The Living Resonance
Dear Friends,
A few weeks ago, a friend sent me a compilation of poets’ takes on the poet’s role. The poets on this page, living and no longer, spoke in different keys of their art, work, practice, and “purpose.” Essential, it seemed, was this: by way of attention and empathy, curiosity and imagination, poets sense some pulse of being, then clothe and convey it in the sounds and symbols of language. My friend’s missive was just the thing to moor me; I’ve been reeling as the words of civic discourse reveal themselves to be mere casings of the principles they once purported to embody. The note was, in effect, a call to entrust to poets the safe keeping, the safe passage, of what W.S. Merwin called in his Selected Translations 1948-1968 “the living resonance before it has words.”

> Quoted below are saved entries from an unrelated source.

hexagonal CrSi2 ((0001) plane strained biaxially by -0.75%) was studied in r2SCAN, where its volume per atom equals 11.5 A^3/atom. Experimentally, unstrained CrSi2 (P6422) has a volume of 12.02 Å³/atom (diffraction). cubic perovskite KMgF3 in Pm-3m ((110) plane strained biaxially by -1%) was studied in PBE, where its lowest optical-branch frequency at the BZ center (negative for an imaginary mode) equals 142.5 cm-1, its one-third of the trace of the high-frequency dielectric tensor equals 2.057 and its direction-averaged n(0) equals 1.434. Experimentally, unstrained KMgF3 (Pm-3m) has an electronic permittivity of 1.85 (single crystal, infrared reflectivity at room temperature) and a refractive index of 1.392 (at 589 nm). Within WC, hexagonal Ir2Si (iridium silicide) in P6_3/mmc (external pressure of 20 GPa) is found to have a density of states N(E) averaged over approximately EF ± 0.2 eV of 0.452 states/eV per atom. orthorhombic Hf2CoIr3Si4 (hafnium cobalt iridium silicide) in C222 was studied in PBE, where its density of states N(E) averaged over approximately EF ± 0.2 eV equals 0.421 states/eV per atom. Within r2SCAN+rVV10, tetragonal Mn-Fe-Ni compound Mn2FeNi9 in P4/mmm is found to have a density of states N(E) averaged over approximately EF ± 0.4 eV of 0.546 states/eV per atom, a spin polarisation near the Fermi level of -40.50 % and a largest on-site spin moment of 3.652 μB. Within MACE-MPA-0 (machine-learned potential), cubic Cu4ICl3 in P-43m ((111) plane strained biaxially by -3%) is found to have a volume per atom of 21.4 A^3/atom. Within PET-OMat-S (machine-learned potential), tetragonal Sr2NbTiO6 (strontium niobium titanium oxide) in P4/mmm ((001) plane strained biaxially by -0.5%) is found to have a strain energy of 0.714 meV atom⁻¹ and an average of the two in-plane principal stresses (tension taken as positive) of -1.784 GPa. Within PBE, Li2ZrF6 in P-31m (remark: doubtful) is found to have a hole effective mass (harmonic mean over directions) of 2.235 m_0. CaPbTi2O6 in P4/mmm was studied in r2SCAN, where its ΔEf equals -3.00 eV per atom. Within PBEsol, monoclinic PbSi2Ge3 in Cm is found to have an a of 17.96 Å, a unit-cell edge length b of 4.054 Å, a length of lattice vector c of 8.225 Å, a density of 5.492 g cm⁻³, an average nearest-neighbor distance ⟨dNN⟩ of 2.444 Å and a lattice angle β of the conventional cell of 103.6 °. Within PBEsol, cubic Zr-Nb compound ZrNb2 in Fd-3m is found to have a density of states N(E) averaged over approximately EF ± 0.2 eV of 1.784 states/eV per atom, a G_VRH of 29.99 GPa, an E_Hill of 84.33 GPa, an elastic constant C11 of 185.1 GPa, an elastic constant C12 of 132.0 GPa and an elastic constant C44 of 32.55 GPa. Within PBE, 3C-SiC (uniaxial [001] strain of -1%) is found to have a volume per atom of 10.4 A^3/atom. Experiment gives unstrained SiC (F-43m) a volume of 10.35 Å³/atom (diffraction). Within PBEsol, ScInN2 in R-3m is found to have a conduction-band effective mass of 0.71 m_0. Within PET-OMat-S (machine-learned potential), trigonal PtNi3GeSi in P3m1 is found to have a ΔEf of -0.39 eV per atom. Within LDA, tetragonal MgGeO2 in P4/nmm is found to have a theoretical energy band gap of 1.33 eV. rhombohedral AgAsO3 in R3m was studied in WC, where its volume per atom equals 13.8 A^3/atom. As measured, AgAsO3 (Pca21) has a volume of 13.57 Å³/atom (diffraction). Na4Br3Cl in Pm-3m (on the lattice of Ag4Br3Cl) was studied in PBE, where its average nearest-neighbor distance ⟨dNN⟩ equals 2.897 Å and its Na-site bond length averaged over the 6 nearest neighbours equals 2.897 Å. Within PBEsol, tetragonal Mn3NiN (manganese nickel nitride) in P4/mmm (uniaxial [110] strain of +0.5%) is found to have a magnetic moment per atom of 0.91 μB per atom. trigonal Al2NP in P3m1 was studied in PBEsol, where its bulk modulus B equals 117 GPa. tetragonal Ru-Pd-Al compound RuPdAl2 in P4/mmm was studied in SevenNet-0 (machine-learned potential), where its lowest optical-branch frequency at the BZ center (negative for an imaginary mode) equals 94.37 cm-1. Within PET-OMat-S (machine-learned potential), GaS in I4/mcm (at 2 GPa) is found to have a volume per atom of 20.5 A^3/atom. Measurements on GaS (P63/mmc) at ambient pressure find a volume of 21.57 Å³/atom (diffraction). SnSi7 in R3 (at 4.5 GPa) was studied in PBEsol, where its volume per atom equals 18.2 A^3/atom. Within MACE-MPA-0 (machine-learned potential), Ge9Si5 in R3m (+0.8% biaxial strain in the (0001) plane) is found to have a strain energy of 1.452 meV atom⁻¹ and an average of the two in-plane principal stresses (tension taken as positive) of 1.288 GPa. Sr2ZrTiO6 in I4/m (at 8 GPa) was studied in r2SCAN+rVV10, where its theoretical smallest direct gap equals 3.336 eV. monoclinic NiPdSi2 (nickel palladium silicide) in P2_1 ((100) plane strained biaxially by +4.5%) was studied in PET-OMat-S (machine-learned potential), where its volume per atom equals 13.5 A^3/atom. An ultrathin sheet of Sn2SSe (+3.2% in-plane uniaxial strain perpendicular to the shortest lattice vector, other dimensions fixed) was studied in PBEsol, where its theoretical smallest direct gap equals 1.209 eV. Within PET-OMAD-S (machine-learned potential), trigonal Ga2NP in P3m1 ((0001) plane strained biaxially by -1.2%) is found to have a volume per atom of 15.2 A^3/atom. Within PBE, Pt6GeSi2 in P31m (at 2 GPa) is found to have a density of states N(E) averaged over approximately EF ± 0.2 eV of 0.180 states/eV per atom. Within PBEsol, gamma-TiH in P4_2/mmc is found to have a density of states N(E) averaged over approximately EF ± 0.2 eV of 0.576 states/eV per atom and a Fermi velocity averaged over the Fermi surface of 2.476 10⁵ m/s. Within r2SCAN+rVV10, trigonal NbSnS2Se2 in P3m1 ((0001) plane strained biaxially by +1.6%) is found to have a density of states N(E) averaged over approximately EF ± 0.2 eV of 0.429 states/eV per atom. Sc2InGaO6 in R3 was studied in r2SCAN, where its conduction-band effective mass equals 0.44 m_0. Within TPSS, tetragonal perovskite BaTiO3 (remark: doubtful) is found to have a conduction-band effective mass of 0.66 m_0. Measurements on it find an electron mass of 6.5 m_e.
Within r2SCAN+D3(BJ), ZrCdRbCsO4 (space group I-4) is found to have a static permittivity of 12.3.

Measurements on unstrained Li2O (Fm-3m) find a static permittivity of 8.8 (polycrystal, 298 K). Within DFT (r2SCAN), Li2O (space group Pnma) (+2.4% biaxial strain in the (001) plane, other dimensions held) is found to have a static permittivity of 16.7.

Within DFT (PBEsol), Y2Se3 (space group R-3c) is found to have a static permittivity of 17.7.

Within DFT (PBEsol), ordered KBaAs0.75P0.25 (space group P-43m) (remark: doubtful) is found to have a static permittivity of 10.6.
Calculated properties

## monoclinic HfSn2S5Se (space group Cm, no. 8), under 1 GPa pressure
r2SCAN+rVV10 results
remark: doubtful
harmonic mean of the directional hole effective masses: 0.678 m0

## trigonal Sc3As2S (space group P-3m1, no. 164)
LDA results
density of states within about 0.2 eV of the Fermi energy: 0.321 states/eV per atom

Just about the same time, The Library of Congress announced the appointment of a new US poet laureate, a role dedicated to “raising the national consciousness to a greater appreciation of the reading and writing of poetry.” The extraordinary poet, editor, translator, and former Merwin Conservancy writer-in-residence Arthur Sze has stepped into this position, bringing a focus on poetry in translation—and an opportunity, as he described it, “to step into someone else’s imaginative worldview.” If a poet stewards some “living resonance” into words, the poet-translator draws it through the filter of one language and into another with fidelity and creativity, and accompanies it, in William’s words, through “the constellation of secondary meanings, the moving rings of associations, the etymological echoes, the sound and its own levels of association,” all the while respecting the vitality of the original.
This week brought less bolstering news: Arthur’s inaugural reading, scheduled for this Thursday evening, would be postponed due to the government shutdown. And yet, the impasse renders this appointment all the more vital. When eventually we join Arthur to celebrate poetry in translation, we will, as William wrote, “embrace even through wrappings, poetry that was written from perspectives revealingly different from our own.”